Copernic Desktop Search has had its version 1.5 released. I’ve had a look at it to see if maybe some of my suggestions from my article What I’d like to see in Copernic Desktop Search have made it into the final version. Unfortunately, there’s doesn’t seem to be any information on changes that have been made since the beta version, so it’s easy to miss something. Dear Copernic guys, maybe you could publish some more information on changes you make during development cycles?
Good news
CDS can now index offline mail and news folders for Thunderbird. Not so good news is, it’s incredibly slow… like one article a second, or even less than that (and these are newsgroup postings, very short in average and 99% without attachments). As the Index status window shows, the status jumps back to “email indexing complete” between every two articles, I guess that’s probably not correct anyway. I thought I was going to index some of my mail folders with this feature, but those are usually around 10000 messages each, so maybe that’ll have to wait for now. An issue I found is that for each of my IMAP accounts, two separate INBOX hierarchies are shown. Obviously there’s only one such hierarchy in reality, no idea where the other comes from. There doesn’t seem to be any difference in the folders underneath the two. Here’s what this looks like:
Bad news
A much worse problem is that the offline folder email indexing doesn’t seem to work at all.
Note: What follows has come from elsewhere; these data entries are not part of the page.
Approximate values: calculated results with some random noise added.

Evaluating the association energy (N_O^- + Sc_Mg^+ ⇌ (N_O-Sc_Mg)^0, energy cost of separating the pair) for Sc at the Mg position next to N at the O position (ScMg–NO) in magnesium oxide with approximate HSE06 gives 1.33 eV.
The approximate HSE06 + spin-orbit coupling prediction for the ΔEv (first layer relative to the second layer) of the AlSb0.625As0.375/Al0.4375In0.5625As interface (substrate: AlAs0.375Sb0.625(001)) is about 0.23 eV.
In the case of Li in an interfacial interstitial site of the Si0.75Ge0.25/Si(110) heterostructure (1.19×10¹⁴ cm⁻²) (remark: the alloy is an ordered stand-in), the segregation energy E_seg from the Si0.75Ge0.25 interior from approximate HSE06 is 0.0 eV.
Within approximate r²SCAN+rVV10 with HSE06 band edges, the ΔEv (film relative to the substrate) for hexagonal MgTe (11-20) deposited on cubic HfO2 (110) comes to 3.36 eV.
We consider a-Ti0.50Si0.50/Si interface model 14 with P_Si in plane 4 (site 4, 4 Si in the first shell), for which the approximate r²SCAN (VASP, relaxed) impurity segregation energy from the bulk is about -0.16 eV.
For the (0/-) defect level below the bottom of the conduction band of Cu at the Ga position next to Be at the Ga position (CuGa–BeGa) in gallium arsenide, approximate HSE06 yields 1.11 eV.
The approximate r²SCAN (VASP, relaxed) data give the impurity segregation energy from the bulk for the antimony dopant on germanium site 5 (surrounded by 2 Ti, 2 Ge and 2 Si) in an amorphous Ti0.50(Si,Ge)0.50 contact layer on Si0.5Ge0.5 (wide sample 9) as -1.11 eV.
Note that the approximate HSE06 (3+/2+) defect level below the bottom of the conduction band for N on O's site next to N on O's site in theta-Al2O3 (C2/m) is 5.36 eV.
Method: approximate r²SCAN+rVV10; property: work of adhesion W_adh for rigid separation; structure: monolayer TiS3 on Al(111) (remark: the sheet didn't stay whole); value: 1.44 J/m^2.
What does approximate HSE06 give for the ΔEc (Ge relative to Si) of the Ge/Si(111) interface? 0.5 eV.
At the approximate r2SCAN level, the energy at the top of the highest solute-atom jump for migration of the Zn_Ti–V_Ti pair in titanium (P6_3/mmc, hcp) is 0.7 eV.
Entry for Na on Cu's site next to a vacancy of Cu in Cu2O (Pn-3m): approximate HSE06 association energy (Fermi level in the middle of the gap, energy cost of separating the pair) = 0.90 eV.
Density functional theory with approximate r²SCAN+rVV10 with HSE06 band edges puts the ΔEv (film relative to the substrate) for P21/c ZrO2(11-1) on P21/c TaON(11-1) at -0.78 eV.
The short answer is that the approximate HSE06 ΔEm for 3D migration for migration of the Ge interstitial in calcium fluoride (Fm-3m, fluorite-type, charge state 0) is about 1.1 eV.

Surrogate-model predictions

{"formula": "Zn(0001) in contact with In2O3(110) (bixbyite structure)", "xc": "surrogate r2SCAN+rVV10", "remark": "this method failed a lab check: a work of adhesion's change between two substrates", "work of separation [J/m2]": 1.24}
{"formula": "Cmcm CsCuO(100) on I-42m Zr3GeO8(001)", "xc": "surrogate r2SCAN+rVV10", "work of separation [J/m2]": 0.95}
{"formula": "Fd-3m MgAl2O4(100) on Pm-3m ScF3(100)", "xc": "surrogate r2SCAN+rVV10", "work of separation [J/m2]": 2.74}
{"formula": "orthorhombic PtSi(100) on a hexagonal AuSn(10-11) substrate", "xc": "surrogate r2SCAN+rVV10", "work of separation [J/m2]": 2}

Surrogate-model predictions

- orthorhombic hafnium oxide (Pca2_1), (Ca(Hf) + La(Hf)) complex: ML-predicted HSE06 binding energy of the complex (positive = bound) for n-type limit, EF = Ec -0.24 eV
- monoclinic zirconia (P2_1/c), Nb incorporated on the Zr sublattice neighboring interstitial vanadium: estimated HSE06 binding energy of the complex (positive = bound) for Nb(Zr)^- + vanadium(i)^- -> (Nb(Zr)–vanadium(i))^2- 0.37 eV
- 3C-silicon carbide, (Ag(C) + Mo(Si)) complex: surrogate HSE06 binding energy of the complex (positive = bound) for Ag(C)^0 + Mo(Si)^+ -> (Ag(C)–Mo(Si))^+ 2.07 eV
- wurtzite gallium nitride, (Ag(Ga) + B(Ga)) complex: estimated HSE06 binding energy of the complex (positive = bound) for n-type limit, EF = Ec 0.35 eV
- h-boron nitride (P6_3/mmc), (Ca(B) + I(N)) complex: ML-estimated HSE06 binding energy of the complex (positive = bound) for Ca(B)^+ + I(N)^2+ -> (Ca(B)–I(N))^3+ 1.22 eV
- rutile tin dioxide, Ba–vacancy pair moving on the Sn sublattice, charge state -6: ML-estimated r2SCAN migration barrier 2.7 eV
- beta-Ga2O3 (C2/m), Se on O's site next to a vacancy of O: ML-predicted HSE06 binding energy of the complex (positive = bound) for neutral defects 0.35 eV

I tested this twice, once with an offline newsgroup folder, then with an offline IMAP folder. (BTW, if larger configuration changes are made, it’s always a good idea to restart CDS. More than once it happened to me that after I had removed a folder from the current email indexing configuration, CDS still continued indexing it, until I restarted it.) In both cases, CDS wasn’t able to show me the correct content of indexed entries! I just tried selecting individual entries in the “All Emails” view to see their content in the preview. This didn’t really work at all… I’m sounding cautious because the behaviour was so funny: CDS would always show me content of one email in the list, but it would show that same content regardless of my current selection. I didn’t even get the impression that this content really belonged to one of the emails I actually clicked on. Every once in a while, when I repeatedly changed selection, the content would change, too, only to stay the same again for the next 30 (or so) clicks.
More bad news
None of my other suggestions have been taken up be the developers. Not so nice… especially since I can’t imagine some of them to be that far out, or that difficult to implement, like the suggestion to enable indexing of browser-related information for more than one browser at the same time.
Even more bad news
As Marc Orchant and James Kendrick have been reporting in recent blog articles (this is Marc’s and this is James’s), there are serious issues running CDS on TabletPCs. I have one of those myself, so I’m really interested in this, and Copernic doesn’t seem to show any interest in solving these issues. Maybe it would be useful if more TabletPC users contacted Copernic and told them that this is important to us.
Conclusion
Well, I don’t like it too much. Copernic have managed to introduce a few serious bugs in CDS since the beta and they haven’t taken up much that was suggested at that time. My C# custom extractor for CDS still runs, but they haven’t done anything to extend the shortcomings of the extension API, for example with previewers or the ability to influence the scanning process itself. Obviously, CDS is free software, but it wouldn’t have to be if you ask me. Actually, I have three licensed programs by Copernic and none of them is being as actively developed as CDS is. Maybe Copernic would do good to listen to their users, to better coordinate their development and test cycles and for a product that may still be leading in a very competitive market… but they don’t have too much time to make the right decision here.